• ASSIGNMENT
Using the material below, copy every line where "enthalpy" appears.

....

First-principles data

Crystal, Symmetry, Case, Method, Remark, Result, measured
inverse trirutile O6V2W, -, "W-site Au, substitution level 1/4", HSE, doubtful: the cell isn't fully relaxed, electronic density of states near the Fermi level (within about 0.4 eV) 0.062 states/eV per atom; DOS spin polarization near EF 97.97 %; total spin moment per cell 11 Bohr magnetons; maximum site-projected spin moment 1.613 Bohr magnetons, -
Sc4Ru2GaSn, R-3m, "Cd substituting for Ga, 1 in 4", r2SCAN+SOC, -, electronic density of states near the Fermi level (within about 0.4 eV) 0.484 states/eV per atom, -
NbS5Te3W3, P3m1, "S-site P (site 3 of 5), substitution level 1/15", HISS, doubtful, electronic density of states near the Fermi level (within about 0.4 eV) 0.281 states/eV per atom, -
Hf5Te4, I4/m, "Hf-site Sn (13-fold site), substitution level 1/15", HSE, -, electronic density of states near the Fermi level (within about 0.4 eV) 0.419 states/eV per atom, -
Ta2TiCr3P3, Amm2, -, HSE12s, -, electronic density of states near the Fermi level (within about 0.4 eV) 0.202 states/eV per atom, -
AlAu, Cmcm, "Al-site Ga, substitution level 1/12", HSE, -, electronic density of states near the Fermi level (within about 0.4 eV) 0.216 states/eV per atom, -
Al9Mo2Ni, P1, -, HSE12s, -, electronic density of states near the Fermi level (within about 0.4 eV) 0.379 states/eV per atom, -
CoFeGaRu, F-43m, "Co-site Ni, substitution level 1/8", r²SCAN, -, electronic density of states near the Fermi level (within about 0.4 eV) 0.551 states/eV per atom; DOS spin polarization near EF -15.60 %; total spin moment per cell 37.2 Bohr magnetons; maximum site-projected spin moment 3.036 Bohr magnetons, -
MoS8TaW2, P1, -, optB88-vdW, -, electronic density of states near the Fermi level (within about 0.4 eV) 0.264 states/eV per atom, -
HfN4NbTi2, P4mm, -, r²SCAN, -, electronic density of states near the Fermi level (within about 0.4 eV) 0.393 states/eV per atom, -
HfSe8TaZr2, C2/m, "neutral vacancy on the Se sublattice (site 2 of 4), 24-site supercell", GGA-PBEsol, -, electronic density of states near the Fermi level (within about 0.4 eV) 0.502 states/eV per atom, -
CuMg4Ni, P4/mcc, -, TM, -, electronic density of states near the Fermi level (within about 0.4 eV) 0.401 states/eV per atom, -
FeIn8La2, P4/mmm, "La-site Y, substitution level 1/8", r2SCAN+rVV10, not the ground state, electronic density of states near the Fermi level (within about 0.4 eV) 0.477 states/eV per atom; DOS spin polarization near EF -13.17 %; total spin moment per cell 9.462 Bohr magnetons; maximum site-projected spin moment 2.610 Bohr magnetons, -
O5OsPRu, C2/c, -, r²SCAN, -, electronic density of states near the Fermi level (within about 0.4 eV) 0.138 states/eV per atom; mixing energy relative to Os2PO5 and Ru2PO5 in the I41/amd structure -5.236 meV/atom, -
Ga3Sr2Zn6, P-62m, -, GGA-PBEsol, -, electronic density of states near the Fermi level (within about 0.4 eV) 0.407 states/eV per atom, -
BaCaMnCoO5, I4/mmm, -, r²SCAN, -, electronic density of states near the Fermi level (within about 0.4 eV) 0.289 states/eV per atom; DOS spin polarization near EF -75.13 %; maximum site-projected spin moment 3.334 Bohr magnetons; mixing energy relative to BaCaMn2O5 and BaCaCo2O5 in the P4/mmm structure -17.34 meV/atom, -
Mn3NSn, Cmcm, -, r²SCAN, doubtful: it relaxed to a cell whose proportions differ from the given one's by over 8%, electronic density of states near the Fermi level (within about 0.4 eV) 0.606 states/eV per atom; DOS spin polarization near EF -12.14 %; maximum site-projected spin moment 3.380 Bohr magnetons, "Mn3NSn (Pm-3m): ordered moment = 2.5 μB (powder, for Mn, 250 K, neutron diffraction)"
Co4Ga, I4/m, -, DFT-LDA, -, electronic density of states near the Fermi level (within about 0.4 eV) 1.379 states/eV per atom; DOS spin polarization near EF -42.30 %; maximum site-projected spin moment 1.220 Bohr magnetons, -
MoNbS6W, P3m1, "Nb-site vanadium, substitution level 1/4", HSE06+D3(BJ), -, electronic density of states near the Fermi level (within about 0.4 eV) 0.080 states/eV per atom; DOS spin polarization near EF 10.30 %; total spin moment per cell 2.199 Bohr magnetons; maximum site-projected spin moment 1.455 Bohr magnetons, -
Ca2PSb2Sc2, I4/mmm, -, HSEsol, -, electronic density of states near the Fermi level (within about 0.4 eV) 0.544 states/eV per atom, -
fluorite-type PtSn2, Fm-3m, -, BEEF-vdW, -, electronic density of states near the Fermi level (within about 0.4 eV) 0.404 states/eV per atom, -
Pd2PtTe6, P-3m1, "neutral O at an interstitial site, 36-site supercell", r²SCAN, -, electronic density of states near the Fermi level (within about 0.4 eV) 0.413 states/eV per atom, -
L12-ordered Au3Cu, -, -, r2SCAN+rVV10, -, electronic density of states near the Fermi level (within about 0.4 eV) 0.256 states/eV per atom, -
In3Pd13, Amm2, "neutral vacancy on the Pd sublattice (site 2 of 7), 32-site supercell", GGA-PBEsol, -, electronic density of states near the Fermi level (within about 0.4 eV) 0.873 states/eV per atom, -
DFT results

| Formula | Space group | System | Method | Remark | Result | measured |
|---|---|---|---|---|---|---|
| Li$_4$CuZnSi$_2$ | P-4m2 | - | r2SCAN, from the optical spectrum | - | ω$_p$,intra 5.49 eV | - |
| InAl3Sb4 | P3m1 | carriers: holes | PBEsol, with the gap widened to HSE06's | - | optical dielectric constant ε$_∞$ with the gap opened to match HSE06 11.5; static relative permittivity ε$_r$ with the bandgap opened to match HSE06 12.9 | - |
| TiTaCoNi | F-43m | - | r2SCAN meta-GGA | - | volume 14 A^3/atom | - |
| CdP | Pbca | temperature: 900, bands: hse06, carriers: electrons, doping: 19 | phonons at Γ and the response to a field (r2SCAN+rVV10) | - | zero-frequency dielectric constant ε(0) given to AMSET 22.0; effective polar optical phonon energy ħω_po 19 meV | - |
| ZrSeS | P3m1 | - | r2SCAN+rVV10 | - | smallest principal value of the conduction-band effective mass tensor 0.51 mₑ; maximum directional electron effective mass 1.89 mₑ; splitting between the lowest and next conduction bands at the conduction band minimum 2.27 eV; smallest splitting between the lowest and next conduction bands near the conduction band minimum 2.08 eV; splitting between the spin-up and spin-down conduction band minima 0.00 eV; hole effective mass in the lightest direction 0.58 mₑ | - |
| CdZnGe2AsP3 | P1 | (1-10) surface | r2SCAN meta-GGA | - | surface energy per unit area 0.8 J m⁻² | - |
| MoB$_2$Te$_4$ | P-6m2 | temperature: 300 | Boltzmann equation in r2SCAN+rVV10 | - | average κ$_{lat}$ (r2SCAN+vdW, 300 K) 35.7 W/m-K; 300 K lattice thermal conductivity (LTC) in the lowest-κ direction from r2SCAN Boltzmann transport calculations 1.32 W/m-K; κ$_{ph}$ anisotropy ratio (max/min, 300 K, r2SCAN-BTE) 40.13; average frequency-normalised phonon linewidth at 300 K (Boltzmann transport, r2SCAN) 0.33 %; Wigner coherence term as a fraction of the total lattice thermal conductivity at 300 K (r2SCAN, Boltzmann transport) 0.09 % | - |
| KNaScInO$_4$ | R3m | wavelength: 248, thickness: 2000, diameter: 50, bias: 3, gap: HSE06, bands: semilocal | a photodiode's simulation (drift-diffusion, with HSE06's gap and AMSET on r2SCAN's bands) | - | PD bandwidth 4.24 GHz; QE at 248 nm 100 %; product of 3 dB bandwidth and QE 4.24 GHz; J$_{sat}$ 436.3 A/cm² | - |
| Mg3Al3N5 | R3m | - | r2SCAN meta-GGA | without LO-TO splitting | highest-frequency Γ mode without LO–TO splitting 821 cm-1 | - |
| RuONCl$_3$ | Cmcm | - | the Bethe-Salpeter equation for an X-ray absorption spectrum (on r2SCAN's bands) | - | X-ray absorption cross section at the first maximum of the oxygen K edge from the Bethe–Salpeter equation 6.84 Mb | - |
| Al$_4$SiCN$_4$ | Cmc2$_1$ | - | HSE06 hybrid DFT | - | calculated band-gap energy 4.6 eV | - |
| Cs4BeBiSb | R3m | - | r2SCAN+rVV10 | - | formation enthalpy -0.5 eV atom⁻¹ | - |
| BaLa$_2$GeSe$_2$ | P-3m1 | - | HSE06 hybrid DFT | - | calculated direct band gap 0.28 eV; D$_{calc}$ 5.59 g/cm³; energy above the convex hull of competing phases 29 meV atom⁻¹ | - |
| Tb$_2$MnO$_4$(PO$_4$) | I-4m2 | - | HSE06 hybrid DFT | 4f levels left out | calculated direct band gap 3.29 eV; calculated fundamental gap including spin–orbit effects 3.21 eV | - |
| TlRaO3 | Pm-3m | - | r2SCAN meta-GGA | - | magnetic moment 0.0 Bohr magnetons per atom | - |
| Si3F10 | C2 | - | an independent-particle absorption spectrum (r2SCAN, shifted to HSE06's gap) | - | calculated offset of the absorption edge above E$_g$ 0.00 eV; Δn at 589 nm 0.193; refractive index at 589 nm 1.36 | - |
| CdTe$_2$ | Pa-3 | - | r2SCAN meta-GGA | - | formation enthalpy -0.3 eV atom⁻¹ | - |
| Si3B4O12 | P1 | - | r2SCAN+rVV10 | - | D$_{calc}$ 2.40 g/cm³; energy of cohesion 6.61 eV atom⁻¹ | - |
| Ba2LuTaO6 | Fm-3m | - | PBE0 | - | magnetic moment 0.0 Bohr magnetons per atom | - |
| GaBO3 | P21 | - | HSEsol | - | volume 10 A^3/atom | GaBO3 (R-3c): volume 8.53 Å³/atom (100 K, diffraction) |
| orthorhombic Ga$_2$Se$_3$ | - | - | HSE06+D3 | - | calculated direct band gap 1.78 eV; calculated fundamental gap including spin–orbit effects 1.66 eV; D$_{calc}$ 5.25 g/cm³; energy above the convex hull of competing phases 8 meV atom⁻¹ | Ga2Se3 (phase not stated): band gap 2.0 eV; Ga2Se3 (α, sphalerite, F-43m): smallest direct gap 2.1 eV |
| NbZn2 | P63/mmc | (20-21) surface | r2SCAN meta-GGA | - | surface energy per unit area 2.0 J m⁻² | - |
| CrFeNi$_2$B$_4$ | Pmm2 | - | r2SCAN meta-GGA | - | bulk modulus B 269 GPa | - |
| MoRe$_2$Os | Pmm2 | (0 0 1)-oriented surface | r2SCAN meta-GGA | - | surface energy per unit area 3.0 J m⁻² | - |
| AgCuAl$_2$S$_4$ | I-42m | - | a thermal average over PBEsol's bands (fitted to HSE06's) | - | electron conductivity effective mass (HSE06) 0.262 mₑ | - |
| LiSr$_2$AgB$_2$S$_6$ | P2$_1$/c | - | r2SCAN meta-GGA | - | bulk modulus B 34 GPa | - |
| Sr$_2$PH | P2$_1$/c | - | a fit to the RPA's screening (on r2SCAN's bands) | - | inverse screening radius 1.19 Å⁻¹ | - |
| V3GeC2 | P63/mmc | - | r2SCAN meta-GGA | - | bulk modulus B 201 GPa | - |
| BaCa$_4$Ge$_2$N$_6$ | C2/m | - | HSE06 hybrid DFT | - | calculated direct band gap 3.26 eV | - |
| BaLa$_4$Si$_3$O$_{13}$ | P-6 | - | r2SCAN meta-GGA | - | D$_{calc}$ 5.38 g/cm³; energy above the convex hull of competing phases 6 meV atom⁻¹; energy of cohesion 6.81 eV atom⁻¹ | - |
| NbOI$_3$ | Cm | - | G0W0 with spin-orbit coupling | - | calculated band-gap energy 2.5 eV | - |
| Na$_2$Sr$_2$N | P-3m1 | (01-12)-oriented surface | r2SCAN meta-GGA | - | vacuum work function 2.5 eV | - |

....

• SOLUTION FOR THIS TASK
| Cs4BeBiSb | R3m | - | r2SCAN+rVV10 | - | formation enthalpy -0.5 eV atom⁻¹ | - |
| CdTe$_2$ | Pa-3 | - | r2SCAN meta-GGA | - | formation enthalpy -0.3 eV atom⁻¹ | - |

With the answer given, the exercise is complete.